Originally Posted by garbonz
A normally operating RV (or other) furnace works FINE in Colorado, although an orifice check may help, they don't routinely do a high altitude change, as far as I have been able to tell. What is disconcerting to me is the OP's quote "constantly backfire when running" which indicated it is not just upon ignition. I have seen and experienced water heaters doing that, but not furnaces.
A reputable propane dealer in Ft. Morgan should be able to troubleshoot your issue and if you have been getting a 100lb tank dropped offf, they may be able to do that at no or reduced charge in return for the business. If they think it needs a new orifice, then they may even be able to do that themselves.
Propane is in routine use out here in the mountain west and frankly a RV furnace does not flow that much propane for it to be a problem for a 100lb tank. SOmething else is probably going on.

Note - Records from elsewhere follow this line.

| crystal | space group | case | functional | remark | result |
|---|---|---|---|---|---|
| NH3 adlayer on the Rh(111) surface | - | surface cell area 1.01 nm² | harmonic free energies on r²SCAN+rVV10//rev-vdW-DF2 | rough, and ignores reactions | equilibrium adlayer density at 200 °C in 10 Pa NH3 1.0 per nm²; equilibrium adlayer density at 300 °C in 10 Pa NH3 0.0 per nm²; equilibrium adlayer density at 400 °C in 10 Pa NH3 0.0 per nm² |
| LaF3 surface with (0001) orientation | - | reaction La(PMe3)* + 3 F* → La vacancy + LaF3(PMe3)(g) at a top La atom (originally bonded to 9 F), 1.33 nm² surface cell | RPBE//r²SCAN+rVV10 | not checked against measurements | E_des of the etch product 2.53 eV |
| dissociation of Fe(CO)4(OH2)⁺ into Fe(CO)3(OH2)⁺ and CO in the gas phase | - | - | ωB97M-V//ωB97X-D3(BJ) | not checked against measurements; far from the other functionals; the double hybrid and the other functionals disagree; a ground state's spin is unsure | 0 K dissociation energy 0.49 eV |
| B2 ruthenium monosilicide | - | no grain boundaries, completely diffuse surface scattering, orientation average | PBEsol + a Boltzmann size-effect model | not checked against measurements; its bulk resistivity comes from a calculation that missed its lab check | thin-film resistivity at 295 K and 5 nm thickness 17.6 μΩ-cm; thin-film resistivity at 295 K and 10 nm thickness 11.6 μΩ-cm; thin-film resistivity at 295 K and 20 nm thickness 8.19 μΩ-cm; thin-film resistivity at 295 K and 50 nm thickness 5.81 μΩ-cm |
| amorphous InGaZnO4 quenched at 270 K/ps | - | In atom (bonded to 6 O; to 5 O without the defect; 3.98 Å from the defect) at an O vacancy (charge +2; the missing O was bonded to 2 Ga and 1 Zn; nearest metals Ga at 2.1 Å, Ga at 2.7 Å, Zn at 2.7 Å, Ga at 3.4 Å and Zn at 3.9 Å) | r2SCAN | such values missed their lab check, which had only other elements; a learned potential made the glass | ¹¹⁵In quadrupolar coupling constant C_Q -230 MHz; ηQ 0.54 |
| o-ZrO2:Ge (Pca2₁, 12.5% of cations) with the dopants filling successive neighbouring cation planes stacked along [100] | - | stress-free Zr28Ge4O64 supercell, uniform polarization switching through the Pbcm phase, oxygen passing through the cation planes | r²SCAN+rVV10 | - | volume per cation site (TS) 32.30 Å³; calculated electronic band gap (at the transition state) 3.56 eV |
| HfO2 (hafnium oxide) | Pca2_1 | Al_{Hf}-H_{i}, lowest-energy configuration for each charge state | HSE06 | not checked against measurements | hydrostatic strain-induced shift in formation energy for charge state q = 0 at ΔV/V = -1.5% -25 meV; hydrostatic strain-induced shift in formation energy for charge state q = 0 at ΔV/V = +1.5% 9 meV; formation enthalpy change of the defect in charge state 0 with -2% equibiaxial strain in the (001) plane -130 meV; formation enthalpy change of the defect in charge state 0 with +2% equibiaxial strain in the (001) plane -4 meV; formation energy relative to the unstrained crystal at -1% strain under [100] uniaxial stress, defect charge 0 51 meV; formation energy relative to the unstrained crystal at +1% strain under [100] uniaxial stress, defect charge 0 -65 meV |
| 5-layer stack of BN in Ab Bc Ca Bc Ab stacking | - | stacking sequence read from the bottom up, capital letters denote anions | r²SCAN+rVV10 | not checked against measurements | valence band edge Ev(K) relative to the vacuum above the top surface -6.094 eV; contribution of layer 1 from the bottom to the valence band maximum 50 %; contribution of layer 2 from the bottom to the valence band maximum 0.00 %; contribution of layer 3 from the bottom to the valence band maximum 0.00 %; contribution of layer 4 from the bottom to the valence band maximum 0.00 %; contribution of layer 5 from the bottom to the valence band maximum 50 % |
| the reaction Ir(chd)* → Ir(cyclo[CH2CHCHCHCHCH])* + H* on Ir(111) | - | chd: 1,3-cyclohexadiene | optB88-vdW//rev-vdW-DF2 | this method puts whole depositions too far uphill | ΔE_rxn (species adsorbed separately) -0.04 eV |
| amorphous Al2O3 with 7.2 OH per nm² | - | reaction [C5H7O2]* + Mo(CO)6 → [C5H7O2]Mo(CO)5* + CO at a full inhibitor layer of acetylacetone (enol) (bound by Hacac + OH* → C5H7O2* + H2O; 3.6 per nm²), less one molecule per cell,, 1.11 nm² cell, gas at 10 Pa | transition-state theory on HSE06-D3(BJ)//r²SCAN+rVV10 | not checked against measurements; one patch of a glass that a learned potential made; the slab has a lower form; with estimated vibrations | Arrhenius activation energy referenced to the adsorbed state at 250 °C 1.26 eV; log10(k/s⁻¹) from the adsorbed state at 250 °C 1.1; log10 kr (reverse reaction, kr in s⁻¹) at 250 °C 8.0; log10 of the reactive uptake coefficient at 250 °C -11.3 |
| Sc3OsC4 | Immm | r2SCAN structure, axes a < b < c | r2SCAN | - | G/A (ballistic) across (001) 0.172 ×10¹⁵ S/m²; G/A (ballistic) across (100) 0.301 ×10¹⁵ S/m²; G/A (ballistic) across (010) 0.658 ×10¹⁵ S/m²; G/A (ballistic) across (110) 0.463 ×10¹⁵ S/m²; G/A (ballistic) across (101) 0.297 ×10¹⁵ S/m²; G/A (ballistic) across (011) 0.623 ×10¹⁵ S/m² |
| one adsorbed iridium atom at a step with a triangular microfacet (B type) on the (111) surface of copper | - | - | RPBE | the adatom is metastable, as it's lower once it enters or rearranges the surface | energy at the lower step edge relative to the terrace -1.015 eV |
| loss of OH from CF3COOH to give CF3CO in the gas phase | - | parent molecule: trifluoroacetic acid | r²SCAN-D4//ωB97X-D3(BJ) | not checked against measurements | D_0 4.56 eV |
| gas-phase reaction e + RuH2Cl → RuHCl + H⁺ + 2e | - | - | ωB97M-V//ωB97X-D3(BJ) | not checked against measurements; a species has a lower, rearranged form; a ground state's spin is unsure | thermochemical onset at 0 K 16.02 eV |
| Si-O bond breaking by HF2⁻ (aqueous, SiO_xN_y cluster model Si(OSiH3)2(NH2)-OSiH3) | - | 3 additional explicit water molecules, 1 M etchant, associative mechanism | PBE0-D3(BJ)/SMD//B3LYP-D4 | this method missed its lab check; in ωB97M-V/SMD it lies below a neighboring minimum, so is no barrier from that side | Gibbs free energy change at 25 °C from the separated reactants to transition state 1 (Si-F bond-forming step) 48.0 kJ/mol |
| rutile tin dioxide | P4_2/mnm | H_{i} migration, path: the lowest for long-range travel along one line, charge +1 | HSE06 | not checked against measurements | lowest eigenvalue of the saddle-point elastic dipole tensor relative to the orientation-averaged ground state (positive for lattice expansion) -4.6 eV; middle eigenvalue of ΔP = P_saddle − ⟨P_ground state⟩, with ⟨ ⟩ the average over orientations (positive for lattice expansion) -1.3 eV; ΔP_max, largest principal elastic dipole of the transition state after subtracting the orientation-averaged ground-state dipole (positive for dilatation of the crystal) 2.6 eV |
| single Mg adatom on suspended graphene containing a triple vacancy | - | - | r²SCAN+rVV10 | this method missed its lab check | binding energy at the global-minimum site with respect to the free atom, positive if bound 3.20 eV; ETS (through-sheet penetration, free atom = 0) -3.01 eV; relative energy of the deepest site (zero: Mg atom in its bulk) -1.38 eV; relative energy of the pass-through transition state (zero: Mg atom in its bulk) -1.19 eV; energy relative to an adatom on the pristine sheet at its deepest site -3.06 eV; energy change from an adatom on the pristine sheet to the transition state for crossing the sheet -2.86 eV |
| gas-phase reaction SiF3(OiPr) → SiF3 + OiPr | - | - | a collision-limit estimate on r²SCAN-D4//PBE0-D3(BJ) | not checked against measurements | maximum possible log10 k∞ at 200 °C, k∞ in s⁻¹ -35.9; maximum possible log10 k∞ at 300 °C, k∞ in s⁻¹ -26.3; maximum possible log10 k∞ at 400 °C, k∞ in s⁻¹ -19.5 |
| Ia-3 In2O3 with 9.5×10²⁰ Cl atoms/cm³ occupying 2.08% of the O positions | - | non-SOC calculation, ordered array of neutral impurities, host at its undoped r2SCAN lattice constants | TASK on r²SCAN geometries | not checked against measurements | free-electron count per dopant 1 |
| Sn replacing one Si atom at a depth of 0.6 Å in Ni-terminated δ-Ni2Si(100) | - | axis convention b < a < c, Sn relaxes away from the substitutional site | rev-vdW-DF2 | this method missed its lab check on pure metals; the clean slab may be magnetic | E_sub (Sn replacing Si, solid α-Sn and solid Si references) 0.35 eV |
| one Bi atom on substrate-free monolayer 1H-WS2 with one vacant W site | - | at its final position after adsorption | r²SCAN+rVV10 | - | q_Bader(Bi) 1.17 e; Hirshfeld spin population of Bi, N↑ − N↓ 0.09 Bohr magnetons; total magnetisation 3 Bohr magnetons; shortest Bi-S distance 2.50 angstrom |
| N3≡Ga• dangling bond near the HfO2/GaN(0001) interface | - | 0.7 Å into the GaN from interface 1, the Ga face, (0001), of GaN against HfO2, total charge +1, reaction: Ga-H + H on an anion → bare Ga + H2 | HISS | one path at one site in one model; not checked against measurements | ΔE of the initial state vs. lone neutral DB, free H2 and one hole at E_VBM(GaN) -3.90 eV; ETS relative to isolated DB⁰ + H2(g) + h⁺ at the GaN VBM -2.96 eV; energy of the reaction end point, taking the isolated charge-neutral dangling bond plus H2(g) plus a hole at the GaN VBM as zero -3.46 eV |
| V_O in a-In-Zn-O (In:Zn = 1:2) | - | S4 (156-atom structural model) | HSE06 + transition-state theory with r²SCAN prefactors | a learned potential made the glass; not checked against measurements | activation energy of the defect diffusion coefficient, charge +2, 100–400 °C 1.05 eV; log10 D0 (cm²/s), q = +2, 100–400 °C -2.6 |
| loss of OH from In(OH)3 to give In(OH)2 in the gas phase | - | - | B2GP-PLYP-D3(BJ)//ωB97X-D3(BJ) | not checked against measurements | D_0 3.49 eV |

Your right but you need to start some where and I would with the propane company and let them make sure no moisture is in the tanks. here is a little check list for the OP
D. Burner Ignites But Shuts Off:
1. Check to be certain that flame sensor is over slots in the main burner and that the
main burner flame is burning against the tip of the flame sensor - adjust by bending
the sensor probe. NOTE: Sensor probe should be in the inner blue cone of the
burner flame, approximately 1/4" to 5/16" above the burner.
2. If the burner still goes off and into lockout, check the wire connections at the flame
sensor and the module board.
3. If wire connections are okay, check for continuity through the flame sensor wire.
4. If the continuity of the flame sensor wire is okay, check with microamp meter in
series with the flame sensor and flame sensor wire to be certain the flame sensor is
generating at least seven microamps within seven seconds after the burner is ignited.
Connect the meter as follows: (+) to sensor wire, (-) to sensor probe. Adjust the
position of the sensor probe, check air adjustment and check for carbon deposits on
the sensor probe if the reading is less than seven microamps.
5. When the flame sensor circuit is generating at least seven microamps, but the burner
still goes off and into lockout, replace the module board.
He might not be locking out but that 1 sec can cause the OP problem to. IMO this is past the average TT owner. It's very dangerous. The propane Company should be able to figure this out for him. Haven't heard back so maybe they have it resolved. It would be nice to let people know and check in. They might have just pick up a bad batch of propane with some moisture in it.